F. W. Brune, S. T. Wallace, and B. W. Mirter, for defendants.

BOND, C. J. This is a writ of error from the district court to the circuit court, alleging errors in the instructions of the district court to the jury at the trial of the cause. The suit was brought by the United States upon a bond given by one James H. Weedon, as principal, and Anderson H. Armistead, George C. Hicks, and John I. Armistead, as sureties, which was conditioned as follows:

“The condition of the foregoing obligation is such that, whereas, the said James H. Weedon is a manufacturer of friction matches;

“And, whereas, under the provisions of the one hundred and sixty-first section of an act entitled ‘An act to provide internal revenue to support the government, to pay interest on the public debt, and for other purposes,’ approved June 30, 1864, the commissioner of internal revenue is authorized from time to time to furnish, supply, and deliver to any manufacturer of friction or other matches, cigar lights, or wax tapers a suitable quantity of adhesive or other stamps, such as may be prescribed for use in such cases, without prepayment therefor, on a credit not exceeding 60 days, requiring 624 in advance such security as he may judge necessary to secure payment therefore to the treasury of the United States within the time prescribed for such payment;

“And, whereas, adhesive stamps have been delivered, or hereafter may be delivered, to said James H. Weedon, by virtue of said authority:

“Now, therefore, if the said James H. Weedon shall, on or before the tenth day of each and every month, make a statement of his account upon form 55½ of the internal revenue bureau, and upon such other form or forms as may hereafter be added thereto, or upon such other from or forms as may hereafter be submitted therefore, showing the balance due at the commencement of the month, the amount of stamps receive and the amount of money remitted by him during the month, and the balance due from said James H. Weedon at the close of the month next preceding, and shall do and perform all other acts of him required to be done in the premises, according to law and regulations; shall well and truly pay or cause to be paid to the treasurer of the United States, for the use of the United States, all and every such sum or sums of money as he, the said James H. Weedon, may owe to the United States for adhesive or other stamps which have been or shall be delivered to him, or which have been or shall be forwarded to him, according to his request or order, within the time prescribed for payment for the same according to law, and shall and will pay or cause to be paid to the said treasurer, for the use aforesaid, each and every sum of money as shall become due or payable to the United States, at the time and on the days each sum shall respectively become due or payable, then the above obligation to be void and of no effect, otherwise to be and remain in full force and virtue.”

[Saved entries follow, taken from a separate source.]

ML-r2SCAN+rVV10 predicts that a-Ge42S32As26 (remark: a learned potential made the glass) has a Young's modulus of 41 GPa.

ML-r2SCAN+rVV10 predicts that a-As84P16 (remark: a learned potential made the glass) has a Young's modulus of 30 GPa.

ML-r2SCAN+rVV10 gives amorphous In66Zn22Sn12 oxide (remark: a learned potential made the glass) a Young's modulus of 109 GPa.

ML-r2SCAN+rVV10 predicts that a-Se50As39In11 (remark: a learned potential made the glass) has a Young's modulus of 21 GPa.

According to ML-r2SCAN, Zr5Ir4Ga (P4/m) has a vibrational free energy (298 K) of -36 meV/atom.
According to ML-r2SCAN, Ag6PtF12 (R-3) has a vibrational free energy (298 K) of -22 meV/atom.
At the ML-r2SCAN level, potassium silver carbonate (Ibca, #73) shows a vibrational free energy (298 K) of 45 meV/atom.
According to ML-r2SCAN, Ca3Ta4Nb2Si12O42 (P2_1, #4) has a vibrational free energy (298 K) of 66 meV/atom.
According to ML-r2SCAN, Ca2CuO2F (R-3m) has a vibrational free energy (298 K) of 16 meV/atom.
According to ML-r2SCAN, SrSnHfS4 (P3112) has a vibrational free energy (298 K) of -26 meV/atom.
At the ML-r2SCAN level, Ba3Ni2O5 (P4/mmm, #123) shows a vibrational free energy (298 K) of 5 meV/atom.
According to ML-r2SCAN+rVV10, Nb2Co2AlSb (I-42d, #122) has a vibrational free energy (298 K) of 5 meV/atom.
According to ML-r2SCAN+U, Li4Ca3Mn4Fe6O18 (Cc, #9) has a vibrational free energy (298 K) of 37 meV/atom.
According to ML-r2SCAN, YCoMnO5 (P4/mmm) has a vibrational free energy (298 K) of 50 meV/atom.
According to ML-r2SCAN, Nb2RhP (P6_3/mmc, #194) has a vibrational free energy (298 K) of -4 meV/atom.
At the ML-r2SCAN+rVV10 level, AlCuHgSiTe4 (I-4, #82) shows a vibrational free energy (298 K) of -46 meV/atom.
At the ML-r2SCAN level, ZnGaO2 (P63/mmc) shows a vibrational free energy (298 K) of 28 meV/atom.
According to ML-r2SCAN, Cs2UTeO7 (Ama2, #40) has a vibrational free energy (298 K) of 14 meV/atom.
At the ML-r2SCAN level, strontium aluminate (P6_3, #173) shows a vibrational free energy (298 K) of 53 meV/atom.
At the ML-r2SCAN+rVV10 level, La14H10Li2O6 (P2_1/c, #14) shows a vibrational free energy (298 K) of 28 meV/atom.
According to ML-r2SCAN+U, Bi2VMo4 (I41/amd) has a vibrational free energy (298 K) of -26 meV/atom.
At the ML-r2SCAN level, double perovskite Sr2SmSbO6 shows a vibrational free energy (298 K) of 22 meV/atom.
At the ML-r2SCAN+U level, AcThPO2 (P3m1) shows a vibrational free energy (298 K) of -1 meV/atom.
At the ML-r2SCAN+rVV10 level, TlErCl4 (P2/c, #13) shows a vibrational free energy (298 K) of -55 meV/atom.
According to ML-r2SCAN+rVV10, Sc2InGeTe5 (P1, #1) has a vibrational free energy (298 K) of -55 meV/atom.
At the ML-r2SCAN+U level, YTi3FeO8 (Cc) shows a vibrational free energy (298 K) of 43 meV/atom.
According to ML-r2SCAN, LaPd2Al2 (I4/mmm) has a vibrational free energy (298 K) of -30 meV/atom.
At the ML-r2SCAN level, Ba6PtSi5O18 (P3m1, #156) shows a vibrational free energy (298 K) of 42 meV/atom.
According to ML-r2SCAN+rVV10, dicesium trisulfide (Cmc2_1, #36) has a vibrational free energy (298 K) of -52 meV/atom.
According to ML-r2SCAN, K5ThF9 (Cmc2_1, #36) has a vibrational free energy (298 K) of -16 meV/atom.
At the ML-r2SCAN level, Ca2TiSe4 (Fd-3m, #227) shows a vibrational free energy (298 K) of -30 meV/atom.
At the ML-r2SCAN level, Au(N3)2 (C2) shows a vibrational free energy (298 K) of 64 meV/atom.
At the ML-r2SCAN level, Mg2SrSe2S (Cmc2_1, #36) shows a vibrational free energy (298 K) of -21 meV/atom.
According to ML-r2SCAN, Sr2CaMg4Ni2P6 (C2/m, #12) has a vibrational free energy (298 K) of -3 meV/atom.
According to ML-r2SCAN, GeHf3O8 (P-1) has a vibrational free energy (298 K) of 46 meV/atom.
According to ML-r2SCAN, NaMn(SeO4)2 (P-1, #2) has a vibrational free energy (298 K) of 42 meV/atom.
ML-HSE06 + spin-orbit coupling gives the In0.1875Ga0.8125As0.6875Sb0.3125/Si heterojunction, pseudomorphic on InP(001) (remark: this method failed a lab check) a hole barrier from the first layer into the second of 0.24 eV.
ML-r²SCAN+rVV10 gives Ni(111) on Hf-ended HfB2(0001) (aluminium diboride structure) (remark: this method failed a lab check) a work of separation of 5.37 J/m².
ML-r2SCAN meta-GGA predicts that the AlAs(110)–WN interface has an interface energy of -1.11 J/m².
ML-r2SCAN meta-GGA predicts that monoclinic Y2PtAu in P21/m has a plasma frequency of 4.07 eV.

Estimates, from a fitted model

# ML-estimated bulk modulus [gigapascals]; ML-estimated formation enthalpy [eV/atom]; ML-estimated Young modulus [GPa]; ML-estimated volume per atom [Å³ per atom]; ML-estimated microhardness [HV]
La$_{0.98}$Ho$_{0.0005}$Eu$_{0.0095}$C$_{0.01}$AlO$_{3}$: 192 -3.73 270 10.89 1252
CeV$_{0.4}$Fe$_{1.6}$: 86 -0.14 77 17.13 455
Fe3P0.9S0.1: 160 -0.35 180 11.58 795
K2Na3V3O10: 37.6 -2.37 49 15.27 269
Na$_{3}$Eu$_{3}$Co$_{12}$BAs$_{13}$: 63 -0.51 100 16.53 557
SrRuWO6: 96 -2.18 110 13.65 636
Zr$_{0.92}$Li$_{0.08}$C$_{0.94}$: 209 -1.00 350 13.19 2475
SmRhTeO$_{6}$: 148 -1.99 170 12.89 825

The pleas filed were nil debit, and that the loss, if any, was the fault of the plaintiff, and not that of defendants. Errors in pleading were waived.

To support the issue on the part of the plaintiff the district attorney offered in evidence the transcript of the account of James H. Weedon with the treasury department, as certified 625 by the comptroller of the treasury; and also offered in evidence the written orders signed by Weedon for the stamps furnished, and Weedon's receipts for them. Each of said orders is in the words following, or words to the same effect: “Please send $3,000 worth of one-cent stamps of my private die, Mo. Match Co. Respectfully, James H. Weedon.” And the receipts for the stamps are in the words following, or words to like effect, which will not vary the question to be decided here: “Your letter of September 21, 1872, has been received. I am also in receipt of the United States internal revenue stamps therein referred to, amounting to $3,300, in satisfaction of my order under date of September 18, 1872. I am, very respectfully, [signed,] James H. Wheedon. To Commissioner of Internal Revenue, Washington, D. C.”

The defendants, to support the issue on their part, offered in evidence an account sent to the defendant Weedon from the treasury department, charging him with a like amount of stamps, calling him in the account James H. Weedon, match manufacturer, internal revenue stamp agent. It was further shown by defendants that, at the date of the bond, and during all the time he received stamps, Weedon was a member of the firm of Weedon, Armistead & Co., and did no business as a match manufacturer except as a member of the firm, and that the stamps ordered and received by him were used by that firm. It was in proof, also, that at the time of the execution of the bond in suit all the sureties thereto knew that he so carried on the business of match manufacturer as a member of the firm of Weedon, Armistead & Co.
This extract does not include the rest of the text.